*** Passage for review ***
# Lowest Common Ancestor - Farach-Colton and Bender Algorithm

Let $$G$$ be a tree. For every query of the form $$(u, v)$$ we want to find the lowest common ancestor of the nodes $$u$$ and $$v$$, i.e. we want to find a node $$w$$ that lies on the path from $$u$$ to the root node, that lies on the path from $$v$$ to the root node, and if there are multiple nodes we pick the one that is farthest away from the root node. In other words the desired node $$w$$ is the lowest ancestor of $$u$$ and $$v$$. In particular if $$u$$ is an ancestor of $$v$$, then $$u$$ is their lowest common ancestor.

The algorithm which will be described in this article was developed by Farach-Colton and Bender. It is asymptotically optimal.

## Algorithm

We use the classical reduction of the LCA problem to the RMQ problem. We traverse all nodes of the tree with DFS and keep an array with all visited nodes and the heights of these nodes. The LCA of two nodes $$u$$ and $$v$$ is the node between the occurrences of $$u$$ and $$v$$ in the tour, that has the smallest height.
*** End of Passage for review ***
**Work required**
Using the article on the lowest common ancestor, answer these questions.
1. If $$u$$ is an ancestor of $$v$$, which node is their lowest common ancestor?
2. Who developed the algorithm described?
3. To which problem is the LCA problem reduced?
*** Recorded information ***
Cs2MgCdSbAs [I212121, No. 24] by TPSS → cell volume per atom 35.2 Å^3/atom
NpOS [P4/nmm, No. 129] by PBEsol+SOC → max. atomic spin moment ms 2.744 μ_B, maximum absolute site-resolved orbital moment m_orb 2.472 μ_B
Zr2TaRh [P4/mmm, No. 123], Hf replacing Ta, 1 in every 8 substituted by rev-vdW-DF2 (remark: doubtful: it includes the strain energy of another functional's geometry) → ΔE_sub -0.22 eV
Ga3Al2N2As3(11-20) [R3m, No. 160], film 7.3 angstroms in thickness by HSE06 → calculated Eg 1.88 eV
MnPbTeO6 [P312], (11-20) surface, 7.7 Å film by r²SCAN (remark: not the ground state) → ionisation energy 6.61 eV
ZnAu2F8 [P21/c, No. 14], Ag replacing Zn, 1 in every 4 substituted by GGA-PBEsol → total magnetic moment per cell 1 μ_B, max. atomic spin moment ms 0.466 μ_B
lanthanum oxide bromide (LaOBr), (101)-cut slab, with a thickness of about 14 Å by GGA-PBEsol → calculated Eg 3.31 eV
La2Cu6P3(10-10) [P-62m, No. 189], film 6.2 angstroms in thickness by r2SCAN+SOC (remark: doubtful: it includes the strain energy of another functional's geometry) → surface energy σ 1.03 J/m2
Ti5Si3 [P63/mcm], Rh substituting for Ti (8-fold site), 1 in 20 by HSE06 → ΔE_sub -0.12 eV
Sc2SnAs [R-3m, No. 166], neutral Sc on the Sn site, 28-atom host supercell by HSE12s → N(E) within ~0.4 eV of EF 0.436 states/eV per atom
IrP2 [P21/c] by HSE06 → calculated largest Eg near the Fermi energy 1.284 eV, calculated E_LUMO − E_HOMO 1.284 eV [experiment: optical gap 1.1 eV (arsenopyrite, single crystal, 295 K, contains 0.24 wt% Sn and 0.006 wt% Cu, optical absorption)]
calcium dihydride (CaH2) [Fm-3m, No. 225] by LDA → cell volume per atom 12.4 Å^3/atom [experiment: CaH2 (Pnma): volume 12.23 Å³/atom (293 K, diffraction)]
Ba3FeSb2O6(10-10) [P-3m1, No. 164], film 5.0 angstroms in thickness by HSE06 (remark: not the ground state) → magnetization M 0.50 μB per atom
Ba9In4 [P-1], neutral In vacancy, 26-atom cell by r²SCAN → mean outward relaxation of the nearest neighbours around the defect 0.113 Å, maximum displacement of a host atom from its unrelaxed position 0.302 Å
Zr4V4RuNi3 [Amm2, No. 38], neutral interstitial H, 36-atom host supercell by r2SCAN+rVV10 → N(E) within ~0.4 eV of EF 0.984 states/eV per atom
WPd5Cu4 [P4/mmm, No. 123] by PET-MAD-S 1.6 (machine-learned potential) → ΔHf -0.08 eV atom⁻¹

Simulation summary

Crystal	Space group	Case	Theory	Remark	Result
zinc-blende GaP	-	Mn_i migration, doubly positive, unpaired electrons: 5	HSE06 hybrid DFT	-	migration energy barrier for 3D percolation 0.97 eV
orthorhombic MgTe2O5	Pbcn	Sb-on-Te substitution, growth conditions giving the lowest defect formation energy	r2SCAN with HSE06 band edges	further charges may be stable	ΔHf (EF = E_VBM + Eg/2) 0.61 eV
orthorhombic Rb2Pd3Se4	Fddd	F-on-Se substitution	HSE06 hybrid DFT	-	trap level Et − Ev (+/0) 0.79 eV; donor ionization energy (+/0) 0.84 eV; acceptor ionization energy (0/-) 1.57 eV; trap depth Ec − Et (0/-) 0.06 eV
GaAs	-	Zn migration by the interstitial mechanism, zinc-blende, charge 0	RPA+ on HSE06's orbitals	The program warned of gap_may_close	migration energy barrier for 3D percolation 1.27 eV
Ba2Mn3As2O2	I4/mmm	(112) surface, ending in half a plane of Mn over Ba	r2SCAN meta-GGA	-	specific surface energy 1.04 J/m^2
Ag2CdGeTeSe3	Cm	Sr on Ag's site, in the growth that favours it most	r2SCAN+rVV10 with HSE06 band edges	-	formation energy at the VBM for charge state +1 1.03 eV; formation energy at the VBM for charge state 0 1.72 eV; formation energy at the VBM for charge state -1 3.11 eV
BaThBr6	Pmma	Tb on Th's site, in the growth that favours it most	r2SCAN+rVV10 with HSE06 band edges	further charges may be stable	formation energy at the VBM for charge state 0 1.61 eV; formation energy at the VBM for charge state -1 2.58 eV
monoclinic Cu2In2Se3S	C2	H in an interstitial position, growth conditions giving the lowest defect formation energy	r2SCAN with HSE06 band edges	-	formation energy at the VBM for charge state +1 0.95 eV; formation energy at the VBM for charge state 0 1.83 eV; formation energy at the VBM for charge state -1 2.89 eV
tetragonal BeCN2	I-4m2	P-on-N substitution	HSE06 hybrid DFT	-	trap level Et − Ev (2+/+) 0.79 eV; trap depth Ec − Et (2+/+) 4.22 eV; trap level Et − Ev (+/0) 0.98 eV; donor ionization energy (+/0) 4.03 eV; trap level Et − Ev (0/2-) 3.37 eV; trap depth Ec − Et (0/2-) 1.64 eV
monoclinic HfO2	-	migration of the Hf vacancy, net charge -4	HSE06 hybrid DFT	not checked against measurements	activation energy for one hop over the second-shortest distance (3.42 Å) 3.15 eV
orthorhombic RbVO(PO4)	P212121	(001)-oriented surface, outermost layer O, subsurface 2 O	r2SCAN+U	-	specific surface energy 0.73 J/m^2
β-Ga2O3	C2/m	C-on-O substitution adjacent to a Be-on-Ga substitution	HSE06 hybrid DFT	the host may rearrange around C_O(+2)	pairing energy for (Be_Ga–C_O)^{+} formed from Be_Ga^{-} + C_O^{2+} (energy released on pairing) 1.08 eV
In0.5Ga1.5O3	R-3c	random alloy	r2SCAN meta-GGA	-	energy of mixing 35.1 meV atom⁻¹; regular-solution interaction parameter 0.468 eV per shared site; density 6.70 g/cm^3; departure of the cell volume from Vegard's law (positive if larger) 0.4 %
baddeleyite (ZrO2)	-	Ca-on-Zr substitution adjacent to a C-on-O substitution	PBE0	the host may rearrange around C_O–Ca_Zr(+2)	trap level Et − Ev (4+/2+) 3.19 eV
NaCl-type YbS(110)	-	outermost layer a half-occupied layer of YbS, subsurface YbS	r2SCAN meta-GGA	-	electron work function 2.37 eV
Zr5Te6	P-3m1	neutral Te vacancy, site 6i at 0.11 0.89 0.29, Te-rich	r2SCAN+rVV10	-	E_form 3.91 eV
*** End of Recorded information ***
**Task result**
1. $$u$$
2. Farach-Colton and Bender
3. The RMQ problem